Read MOJO’s verdict on the new 4K version of Talking Heads' ground-breaking 1984 concert film Stop Making Sense

Talking Heads on stage in Stop Making Sense

by Victoria Segal |
Updated on

Talking Heads

Stop Making Sense

Dir: Jonathan Demme

*****

A24 C

When bassist Tina Weymouth initially heard David Byrne’s plans for the Talking Heads live shows around their fifth album, Speaking In Tongues, she wasn’t happy. That the singer would come onstage alone, gradually joined by the extended band (among them P-Funk keyboardist Bernie Worrell and guitarist Alex Weir), unnerved her; she worried it was an attempt to rewrite history by portraying Byrne as originator, waking the others to dance to his tune. 
He has since said that wasn’t the concept - that the set instead traced the development of a repressed man liberated by music, community and joy. Yet watching this 4K ultra-high-definition version of director Jonathan Demme’s 1984 concert film, - so close and vivid it might well be a portal to Los Angeles’ Pantages Theatre for those three December nights in 1983 - it does feel like the stuff of creation myth.
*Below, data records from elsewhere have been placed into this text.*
Relaxed structures from a DFT study of these cases:
- MoO2Cl2 adsorbed on a full inhibitor layer of 3-hexyne (bound by hexyne + H* → C6H11*; 2.7 per nm²) on amorphous TiO2 with 4.1 OH per nm²
- the reaction O-H* + MoO2Cl2 → O-MoO2Cl* + HCl at a full inhibitor layer of 3-hexyne (bound by hexyne + H* → C6H11*; 2.7 per nm²) on amorphous TiO2 with 4.1 OH per nm²
- the reaction O-[C6H11]* + MoO2Cl2 → O-MoOCl2(O[C6H11])* at a full inhibitor layer of 3-hexyne (bound by hexyne + H* → C6H11*; 2.7 per nm²) on amorphous TiO2 with 4.1 OH per nm²
- MoO2Cl2 adsorbed on a full inhibitor layer of 3-hexyne (bound by hexyne + H* → C6H11*; 2.7 per nm²), less one molecule per cell, on amorphous TiO2 with 4.1 OH per nm²
- the reaction O-H* + MoO2Cl2 → O-MoO2Cl* + HCl at a full inhibitor layer of 3-hexyne (bound by hexyne + H* → C6H11*; 2.7 per nm²), less one molecule per cell, on amorphous TiO2 with 4.1 OH per nm²
- the reaction O-[C6H11]* + MoO2Cl2 → O-MoOCl2(O[C6H11])* at a full inhibitor layer of 3-hexyne (bound by hexyne + H* → C6H11*; 2.7 per nm²), less one molecule per cell, on amorphous TiO2 with 4.1 OH per nm²

They can include metastable forms and reference structures, such as a clean host or a free molecule. Learned potentials proposed many of the starting structures, and made any amorphous part.

A slab (C24Cl2H46MoO77Ti36), relaxed in r2SCAN+rVV10 with the first 47 atoms held:
186
Lattice="13 0 0 -6.5 11.2583 0 0 0 30" pbc="T T F"
O 7.145 3.862 6
O -3.152 5.491 6.403
O 4.19 3.112 6.476
O 3.922 0.177 6.751
Ti 8.773 4.061 6.781
O -2.293 8.465 6.923
O 9.6 2.466 7.042
Ti 5.65 3.967 7.07
Ti -2.344 6.75 7.475
Ti 3.905 1.723 7.724
O 5.365 5.664 7.66
Ti -2.189 10.043 7.885
O -0.652 6.258 7.987
Ti 9.406 1.253 8.396
O 8.118 4.448 8.43
O 4.618 8.38 8.356
O 4.009 11.092 8.418
O 5.609 2.754 8.466
O 7.615 0.843 8.588
O 2.293 1.978 8.579
O -0.467 9.516 8.633
O -3.709 9.711 8.83
Ti 5.281 6.845 9.042
O 4.681 0.531 9.054
O -3.212 6.684 9.059
O 7.301 7.459 9.077
O 1.489 4.777 9.332
O 6.505 10.214 9.357
Ti 4.756 9.804 9.48
Ti 6.247 1.338 9.596
Ti 8.244 5.801 9.605
Ti 0.101 5.889 9.558
Ti -5.105 9.102 9.731
O 9.809 2.031 9.945
O 3.756 6.204 9.909
Ti 1.299 1.832 10.098
Ti 0.307 9.35 10.187
O 2.165 9.78 10.227
O -0.526 1.768 10.281
O 6.402 5.481 10.282
O 0.693 7.411 10.531
Ti 2.87 4.807 10.566
O -1.097 5.112 10.661
O 4.293 3.589 10.766
O 5.373 8.192 10.752
O -0.17 11.157 10.923
O 1.778 0.325 10.963
O 6.783 2.558 11.079
O 8.886 5.018 11.149
Ti 10.988 1.418 11.195
O -1.402 8.996 11.231
O 1.802 3.087 11.335
O 4.381 10.724 11.27
Ti 5.811 4.25 11.438
O -4.391 8.813 11.442
Ti -2.464 4.944 11.818
Ti 2.664 10.151 11.955
O 10.681 3.049 12.138
O 1.953 5.521 12.102
O 8.766 0.732 12.172
Ti 1.523 7.303 12.299
Ti -2.819 8.586 12.32
O 4.691 5.606 12.351
Ti 5.086 7.525 12.38
O 3.121 8.142 12.356
O 0.928 9.355 12.419
O -2.487 6.764 12.485
Ti -0.737 10.431 12.602
Ti 2.148 0.057 12.726
Ti 7.458 1.868 12.719
O -2.674 10.618 12.771
O 6.805 7.005 12.998
O 11.908 1.189 13.095
Ti 1.849 3.388 13.204
O 6.307 3.866 13.296
O 6.276 0.72 13.487
O 5.451 8.988 13.512
O 2.154 1.631 13.557
O -5.583 10.355 13.667
O -2.215 4.76 13.761
O -1.169 9.003 13.833
Ti -1.489 2.997 13.864
O 0.561 6.894 13.917
O 0.239 3.652 13.954
H 0.31 5.962 14.029
Ti 5.427 10.836 13.993
O -3.783 8.191 14.065
Ti 7.303 8.369 14.054
O 3.47 10.511 14.051
O 8.349 2.614 14.174
O 3.211 4.015 14.226
Ti 4.731 4.967 14.168
Ti -2.954 6.444 14.386
O 4.3 6.697 14.637
H 7.114 0.435 15.009
Ti 7.452 4.189 15.026
O 8.538 5.63 14.998
Ti -0.401 8.243 15.25
O 10.702 2.443 15.357
O 1.293 8.996 15.358
O -1.636 6.847 15.51
O 7.854 0.401 15.646
H 1.002 1.778 15.624
O 5.842 4.744 15.62
Ti 2.687 10.064 15.642
H 4.037 0.629 15.674
O 6.72 8.039 15.722
O 5.804 11.255 15.669
Ti 9.025 1.921 15.942
Ti 4.989 7.52 16.134
O 3.906 8.939 16.402
O -1.31 9.526 16.412
O 8.005 3.282 16.539
C 4.245 0.768 16.737
C 0.785 1.628 16.682
C -0.084 0.404 16.812
H -0.628 3.293 16.803
O 9.846 0.29 16.907
H 5.326 0.834 16.858
H 3.821 1.727 17.037
H 1.744 1.403 17.148
H 1.029 3.7 17.235
C 0.263 2.924 17.308
C -2.242 9.548 17.279
H -2.389 7.465 17.403
H -3.918 10.786 17.405
H 8.368 6.422 17.581
O 4.926 6.557 17.627
C -2.837 10.89 17.569
H 10.591 2.528 17.674
Cl 0.292 7.507 17.881
C -2.68 8.364 17.941
H -4.759 8.883 17.88
H 5.577 10.092 17.884
C 6.237 10.953 17.938
H 5.568 4.157 17.957
H 0.329 10.952 17.957
C 9.509 0.792 18.118
C 9.854 2.084 18.344
H 0.023 2.788 18.364
C -4.091 8.297 18.523
C 8.387 6.867 18.579
H -2.737 11.069 18.647
C 4.909 4.512 18.744
C 4.514 5.792 18.671
H 2.462 10.142 18.849
C 7.192 0.142 18.883
H 6.945 1.206 18.858
H 7.366 6.844 18.964
C 2.202 11.19 19.036
H 8.583 3.592 19.068
H 2.761 6.893 19.125
H 0.97 0.905 19.203
H 9.006 6.245 19.228
C 0.341 0.015 19.265
H -2.056 4.432 19.277
H 4.383 2.561 19.382
H 4.695 8.445 19.412
C 9.377 2.943 19.464
H -4.14 8.754 19.515
C 3.666 6.551 19.64
H -5.498 10.451 19.56
Mo -1.193 8.206 19.739
H 0.163 10.954 19.723
C 4.546 3.549 19.829
H 9.001 0.151 20.063
H 11.629 1.028 20.136
C 10.483 3.815 20.051
H 8.912 2.333 20.243
C 4.403 7.763 20.212
H 3.602 3.828 20.303
O -1.84 9.673 20.283
C 12.292 0.194 20.365
H 6.592 3.159 20.448
H 3.344 5.893 20.447
O -2.061 6.949 20.439
H -1.732 3.211 20.51
H 5.177 10.555 20.462
H 5.308 7.46 20.745
H 10.089 4.489 20.81
C 5.636 3.427 20.899
Cl 0.815 8.244 20.914
H 3.761 8.308 20.905
H 12.768 0.382 21.328
H 5.772 4.378 21.417
H 5.382 2.664 21.638

A slab (C24Cl2H46MoO77Ti36), relaxed in r2SCAN+rVV10 with the first 47 atoms held:
186
Lattice="13 0 0 -6.5 11.2583 0 0 0 30" pbc="T T F"
O 7.145 3.862 6
O -3.152 5.491 6.403
O 4.19 3.112 6.476
O 3.922 0.177 6.751
Ti 8.773 4.061 6.781
O -2.293 8.465 6.923
O 9.6 2.466 7.042
Ti 5.65 3.967 7.07
Ti -2.344 6.75 7.475
Ti 3.905 1.723 7.724
O 5.365 5.664 7.66
Ti -2.189 10.043 7.885
O -0.652 6.258 7.987
Ti 9.406 1.253 8.396
O 8.118 4.448 8.43
O 4.618 8.38 8.356
O 4.009 11.092 8.418
O 5.609 2.754 8.466
O 7.615 0.843 8.588
O 2.293 1.978 8.579
O -0.467 9.516 8.633
O -3.709 9.711 8.83
Ti 5.281 6.845 9.042
O 4.681 0.531 9.054
O -3.212 6.684 9.059
O 7.301 7.459 9.077
O 1.489 4.777 9.332
O 6.505 10.214 9.357
Ti 4.756 9.804 9.48
Ti 6.247 1.338 9.596
Ti 8.244 5.801 9.605
Ti 0.101 5.889 9.558
Ti -5.105 9.102 9.731
O 9.809 2.031 9.945
O 3.756 6.204 9.909
Ti 1.299 1.832 10.098
Ti 0.307 9.35 10.187
O 2.165 9.78 10.227
O -0.526 1.768 10.281
O 6.402 5.481 10.282
O 0.693 7.411 10.531
Ti 2.87 4.807 10.566
O -1.097 5.112 10.661
O 4.293 3.589 10.766
O 5.373 8.192 10.752
O -0.17 11.157 10.923
O 1.778 0.325 10.963
O 6.79 2.575 11.068
Ti 10.987 1.421 11.201
O 8.897 5.04 11.157
O 1.804 3.083 11.339
O -1.383 8.989 11.267
O 4.389 10.723 11.276
Ti 5.807 4.256 11.442
O -4.379 8.767 11.428
Ti -2.456 4.951 11.834
Ti 2.662 10.149 11.964
O 10.691 3.053 12.143
O 1.957 5.515 12.103
O 8.773 0.74 12.165
Ti 1.52 7.299 12.29
O 3.126 8.134 12.35
Ti -2.828 8.575 12.332
O 4.685 5.596 12.364
Ti 5.076 7.513 12.369
O 0.935 9.366 12.443
O -2.439 6.764 12.525
Ti -0.753 10.436 12.605
Ti 2.135 0.064 12.725
Ti 7.468 1.885 12.695
O -2.697 10.617 12.737
O 6.804 6.983 12.991
O 11.888 1.184 13.11
Ti 1.839 3.389 13.208
O 6.321 3.871 13.309
O 6.259 0.764 13.442
O 5.446 8.945 13.531
O 2.126 1.633 13.571
O -5.598 10.327 13.622
O -2.24 4.743 13.782
Ti -1.499 2.992 13.887
O 0.514 6.91 13.861
O -1.178 9.134 13.927
O 0.225 3.663 13.951
H 0.264 5.979 13.98
Ti 7.306 8.342 14.043
O 3.462 10.464 14.011
Ti 5.412 10.804 13.967
O -3.783 8.174 14.057
O 8.377 2.622 14.165
O 3.218 3.996 14.229
Ti 4.734 4.954 14.184
Ti -2.936 6.434 14.43
O 4.277 6.671 14.665
H 7.152 0.418 14.84
Ti 7.458 4.178 15.046
O 8.538 5.606 15.034
Ti -0.398 8.272 15.284
O 10.717 2.443 15.405
H -3.27 10.114 15.442
O 7.868 0.353 15.504
O -1.618 6.83 15.525
O 1.369 8.852 15.504
O 5.851 4.752 15.643
Ti 2.692 10.023 15.628
H 1.287 1.415 15.729
O 6.751 7.998 15.723
O 5.794 11.162 15.653
H 5.208 0.316 15.835
H 3.724 1.264 15.791
Ti 9.015 1.888 15.888
Ti 5.019 7.512 16.118
H -0.049 2.376 16.3
C 4.268 0.501 16.353
O 3.974 8.953 16.371
O 8.023 3.211 16.547
C -3.052 10.474 16.454
C 0.655 1.593 16.605
O -1.081 9.145 16.728
C -0.141 0.341 16.815
O 9.746 0.272 16.894
H -4.011 10.664 16.938
H 0.532 4.849 17.074
C -2.341 9.369 17.179
H 4.506 0.9 17.34
H 2.102 2.96 17.394
H 2.353 6.972 17.423
H -0.14 6.383 17.629
C 1.512 2.112 17.75
O 4.86 6.618 17.683
H 0.379 11.064 17.719
H 8.187 6.748 17.751
H 5.477 10.023 17.786
H 10.762 2.302 17.923
C 6.107 10.896 17.929
C 0.251 5.419 17.963
H 2.21 1.358 18.113
H 5.952 4.187 18.109
H -4.859 9.246 18.112
C 9.529 0.64 18.19
C 2.599 6.242 18.194
C -2.825 8.593 18.162
H 4.482 3.232 18.28
C 3.9 5.995 18.415
H -0.573 4.896 18.455
C 10.07 1.804 18.601
H 0.914 2.463 18.59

It begins with a formless patch of light, empty until the shadow of a guitar moves over it, animating it. Byrne’s white sneakers appear as he heads to the front of an empty stage; there’s a boom-box, a microphone. “I’ve got a tape I want to play,” he says, the mild-mannered janitor, before launching into Psycho Killer. It ignites everything that follows – the crew building up the set around him, the musicians bringing more heat, more noise, more movement. It’s cosmic chemistry, a big (if tightly syncopated) bang. With self-declared “fanatical rock’n’roller” Demme working with Bladerunner cinematographer Jordan Cronenweth, Stop Making Sense is a phenomenal document of people expanding into the space around them, making something wonderful from nothing. And there was light. 
It is fabulously calculated, as illustrated by the famous set-pieces – Byrne’s visual catchphrase “big suit” appearing before Girlfriend Is Better; the Fred Astaire-inspired dance with a standard lamp during the euphoric This Must Be The Place; his Pentecostal fire-starting on Once In A Lifetime. There are fourth-wall-smashing moments – the singer staring at the camera as he dances during Psycho Killer feels like a foreshadowing of unnerving scenes from Demme’s 1991 film The Silence Of The Lambs – while sequences of stark lighting and info-overload captioning (“Videogame / Sandwich / Diamonds”) deepen the feeling there’s a battle for something close to the human soul unfolding here.

Yet the intimacy is largely generated the sheer energy and pleasure crackling from the stage, essential vocalists Ednah Holt and Lynn Mabry in charismatic sync with Byrne, Weymouth smiling with her own secrets; percussionist Steve Scales exuberantly drawing focus. Demme wanted to avoid multiple shots of the audience having a good time - that “having fun?” nudge in the ribs for film viewers - and only a few appear during the closing Crosseyed And Painless (not least a child with a stuffed unicorn). The viewer, instead, is on stage with the band, the camera’s companion as it avidly records Chris Frantz immersed behind his drums, or Byrne, Holt and Mabry hanging in spectacular suspended animation during Once In A Lifetime. ABBA chose holograms to revisit their past; Stop Making Sense somehow feels even more futuristic, collapsing 40 years down to nothing. It's pure transport, a divine spark still casting a rare light.

Stop Making Sense is showing in selected UK cinemas from September 29.